Close to 200,000 owners of older diesel cars will be impacted by a ban on diesel engines in the city centre of Stuttgart that was announced on Wednesday.


The state government of Baden-Württemberg decided that the diesel ban would apply to vehicles of the Euro emission standard 4 and worse and would apply to the entire centre of state capital Stuttgart.

A ban on the use of newer diesel engines complying with Euro standard 5 is not to be brought in for the time being. Any final decision on more modern diesel engines will be made dependent on the effect of a wide-ranging package to improve air quality in the smoggy state capital.

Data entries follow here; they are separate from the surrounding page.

| 300 | 3×10¹⁷ | −0.226 | +839 | +850 | +816 | +841 | +864 | 1.56×10¹⁴ |
| 300 | 10¹⁸ | −0.195 | +735 | +747 | +712 | +738 | +760 | 5.20×10¹⁴ |
| 300 | 3×10¹⁸ | −0.167 | +641 | +652 | +618 | +643 | +666 | 1.56×10¹⁵ |
| 300 | 10¹⁹ | −0.136 | +537 | +548 | +514 | +539 | +562 | 5.19×10¹⁵ |
| 300 | 3×10¹⁹ | −0.107 | +442 | +453 | +419 | +444 | +467 | 1.55×10¹⁶ |
| 300 | 10²⁰ | −0.075 | +337 | +348 | +314 | +339 | +362 | 5.14×10¹⁶ |
| 300 | 3×10²⁰ | −0.045 | +238 | +249 | +215 | +240 | +263 | 1.50×10¹⁷ |
| 300 | 10²¹ | −0.007 | +118 | +131 | +96 | +121 | +144 | 4.48×10¹⁷ |
| 600 | 10¹⁷ | −0.531 | +936 | +948 | +932 | +940 | +950 | 2.99×10¹³ |
| 600 | 3×10¹⁷ | −0.474 | +842 | +853 | +838 | +845 | +855 | 8.98×10¹³ |
| 600 | 10¹⁸ | −0.412 | +738 | +749 | +734 | +741 | +752 | 2.99×10¹⁴ |
| 600 | 3×10¹⁸ | −0.355 | +643 | +655 | +639 | +647 | +657 | 8.97×10¹⁴ |
| 600 | 10¹⁹ | −0.293 | +539 | +551 | +535 | +543 | +553 | 2.99×10¹⁵ |
| 600 | 3×10¹⁹ | −0.236 | +444 | +456 | +440 | +448 | +458 | 8.93×10¹⁵ |
| 600 | 10²⁰ | −0.173 | +339 | +351 | +336 | +343 | +353 | 2.94×10¹⁶ |
| 600 | 3×10²⁰ | −0.114 | +241 | +254 | +239 | +245 | +255 | 8.52×10¹⁶ |
| 600 | 10²¹ | −0.042 | +125 | +139 | +126 | +130 | +139 | 2.47×10¹⁷ |
| 900 | 10¹⁷ | −0.814 | +942 | +952 | +943 | +945 | +951 | 1.99×10¹³ |
| 900 | 3×10¹⁷ | −0.729 | +847 | +858 | +850 | +851 | +856 | 5.96×10¹³ |
| 900 | 10¹⁸ | −0.636 | +744 | +754 | +746 | +747 | +753 | 1.99×10¹⁴ |
| 900 | 3×10¹⁸ | −0.551 | +649 | +659 | +652 | +653 | +658 | 5.96×10¹⁴ |
| 900 | 10¹⁹ | −0.457 | +545 | +556 | +548 | +549 | +554 | 1.98×10¹⁵ |
| 900 | 3×10¹⁹ | −0.372 | +450 | +461 | +453 | +454 | +459 | 5.93×10¹⁵ |
| 900 | 10²⁰ | −0.277 | +345 | +356 | +349 | +349 | +354 | 1.95×10¹⁶ |
| 900 | 3×10²⁰ | −0.189 | +248 | +259 | +252 | +252 | +257 | 5.64×10¹⁶ |
| 900 | 10²¹ | −0.085 | +134 | +146 | +140 | +138 | +142 | 1.64×10¹⁷ |

With four different tenths of the k-points left out of the fit, the mean S at 300 K and 10¹⁹ holes per cm³ is +538.8, +539.0, +538.9 and +538.8.

With electrons, which are too heavy for band transport, so that these are formal values, BoltzTraP2's sums give the following, with S in μV/K:

| T (K) | Net doping per cm³ | Fermi level into the band (eV) | S xx | S yy | S zz | Mean S | Mean S in the second model | σ/τ (S/(m s)) |
| --- | --- | --- | --- | --- | --- | --- | --- | --- |
| 300 | 10¹⁷ | −0.227 | −884 | −890 | −913 | −891 | −858 | 2.16×10¹⁴ |
| 300 | 3×10¹⁷ | −0.199 | −789 | −795 | −819 | −796 | −764 | 6.48×10¹⁴ |
| 300 | 10¹⁸ | −0.168 | −685 | −692 | −715 | −693 | −660 | 2.16×10¹⁵ |
| 300 | 3×10¹⁸ | −0.139 | −591 | −597 | −620 | −598 | −565 | 6.47×10¹⁵ |
| 300 | 10¹⁹ | −0.108 | −487 | −493 | −516 | −494 | −462 | 2.15×10¹⁶ |
| 300 | 3×10¹⁹ | −0.079 | −392 | −398 | −422 | −399 | −367 | 6.41×10¹⁶ |
| 300 | 10²⁰ | −0.047 | −288 | −294 | −318 | −295 | −264 | 2.08×10¹⁷ |
| 300 | 3×10²⁰ | −0.016 | −193 | −197 | −224 | −199 | −170 | 5.82×10¹⁷ |
| 300 | 10²¹ | +0.024 | −87 | −85 | −121 | −90 | −70 | 1.50×10¹⁸ |
| 600 | 10¹⁷ | −0.502 | −949 | −942 | −989 | −950 | −928 | 1.12×10¹⁴ |
| 600 | 3×10¹⁷ | −0.445 | −854 | −848 | −895 | −855 | −833 | 3.36×10¹⁴ |
| 600 | 10¹⁸ | −0.383 | −751 | −744 | −791 | −751 | −730 | 1.12×10¹⁵ |
| 600 | 3×10¹⁸ | −0.326 | −656 | −649 | −696 | −657 | −635 | 3.35×10¹⁵ |
| 600 | 10¹⁹ | −0.264 | −552 | −546 | −593 | −553 | −531 | 1.12×10¹⁶ |
| 600 | 3×10¹⁹ | −0.207 | −458 | −451 | −498 | −458 | −437 | 3.33×10¹⁶ |
| 600 | 10²⁰ | −0.144 | −354 | −347 | −395 | −355 | −333 | 1.09×10¹⁷ |
| 600 | 3×10²⁰ | −0.085 | −260 | −252 | −301 | −260 | −239 | 3.14×10¹⁷ |
| 600 | 10²¹ | −0.013 | −160 | −149 | −203 | −159 | −138 | 8.97×10¹⁷ |
| 900 | 10¹⁷ | −0.794 | −1002 | −987 | −1038 | −998 | −974 | 7.56×10¹³ |
| 900 | 3×10¹⁷ | −0.709 | −907 | −893 | −943 | −903 | −879 | 2.27×10¹⁴ |
| 900 | 10¹⁸ | −0.615 | −803 | −789 | −839 | −799 | −776 | 7.56×10¹⁴ |
| 900 | 3×10¹⁸ | −0.530 | −709 | −694 | −745 | −705 | −681 | 2.27×10¹⁵ |
| 900 | 10¹⁹ | −0.437 | −605 | −591 | −641 | −601 | −577 | 7.55×10¹⁵ |
| 900 | 3×10¹⁹ | −0.351 | −511 | −496 | −546 | −506 | −483 | 2.26×10¹⁶ |
| 900 | 10²⁰ | −0.257 | −407 | −392 | −443 | −403 | −379 | 7.45×10¹⁶ |
| 900 | 3×10²⁰ | −0.170 | −314 | −298 | −349 | −309 | −285 | 2.17×10¹⁷ |
| 900 | 10²¹ | −0.068 | −214 | −197 | −249 | −209 | −184 | 6.61×10¹⁷ |

With four different tenths of the k-points left out of the fit, the mean S at 300 K and 10¹⁹ electrons per cm³ is −494.0, −494.1, −493.2 and −494.8.

### Limits

The error bar on a Seebeck coefficient from the bands alone is its largest change when a tenth of the k-points is left out of the fit. That covers the sampling alone, and not the functional or the model. No power factor is given for holes. The holes' conductivity mass is over 3 electron masses, so they would go only about an atomic spacing between collisions, and band transport doesn't describe them. No power factor is given for electrons. The electrons' conductivity mass is over 3 electron masses, so they would go only about an atomic spacing between collisions, and band transport doesn't describe them. The holes are so heavy that they may hop, and the Seebeck coefficient of a band then doesn't apply. The electrons are so heavy that they may hop, and the Seebeck coefficient of a band then doesn't apply. The bands are taken as rigid, and as they are at 0 K. Whether the crystal can be doped so far, or survives these temperatures, isn't decided here.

According to official figures, a total of 534,573 diesel cars are registered in the Stuttgart, and the surrounding region, of which 188,163 are registered with European standards 1 to 4. 

Stuttgart is not the first German city to ban diesel - Hamburg introduced a limited ban on diesel engines early this year on two of the city’s most polluted streets. But the Stuttgart ban is much wider in scope and will encompass the entire city centre.

The Baden-Württemberg government negotiated not only the driving ban, but also exceptions. For example, residents with older diesel cars will be subject to a transition period until April 1st, 2019. Meanwhile craftsmen will be given additional time to buy new vehicles. Taxis, coaches and emergency vehicles will be completely excluded from the ban.

At the same time, the state government intends to adopt a package of measures to tackle air pollution and support public transport and electromobility. Ticket prices on public transport networks are to be reduced and sustainable vehicles such as electric buses and freight bicycles are to be promoted.

The government also presented several technical solutions that should contribute to lower nitrogen oxide emissions in the city. These include an innovative road surface that binds the gases from the air, as well as a noise barrier that is to break down both nitrogen oxides and fine dust from the air. Such measures are planned above all at the Neckartor area, where the worst air pollution values are regularly measured.

The Federal Administrative Court ruled in February that driving bans for air pollution control are permissible if proportionality is applied. Since then, the Baden-Württemberg has been under pressure to reduce nitrogen oxide levels in its famously polluted state capital. The poisonous gases have been linked to respiratory illnesses and heart problems, and are held responsible for thousands of premature deaths each year.

Around 10 million of the 15 million diesel cars registered in Germany fall short of the latest Euro 6 EU emissions regulation, potentially making them eligible for a ban.

Drivers of all but the latest diesel models that adhere to the Euro 6 standards "can no longer be certain of being allowed to drive at any time, 365 days a week," analysts at consulting firm EY said in response to the ruling back in February.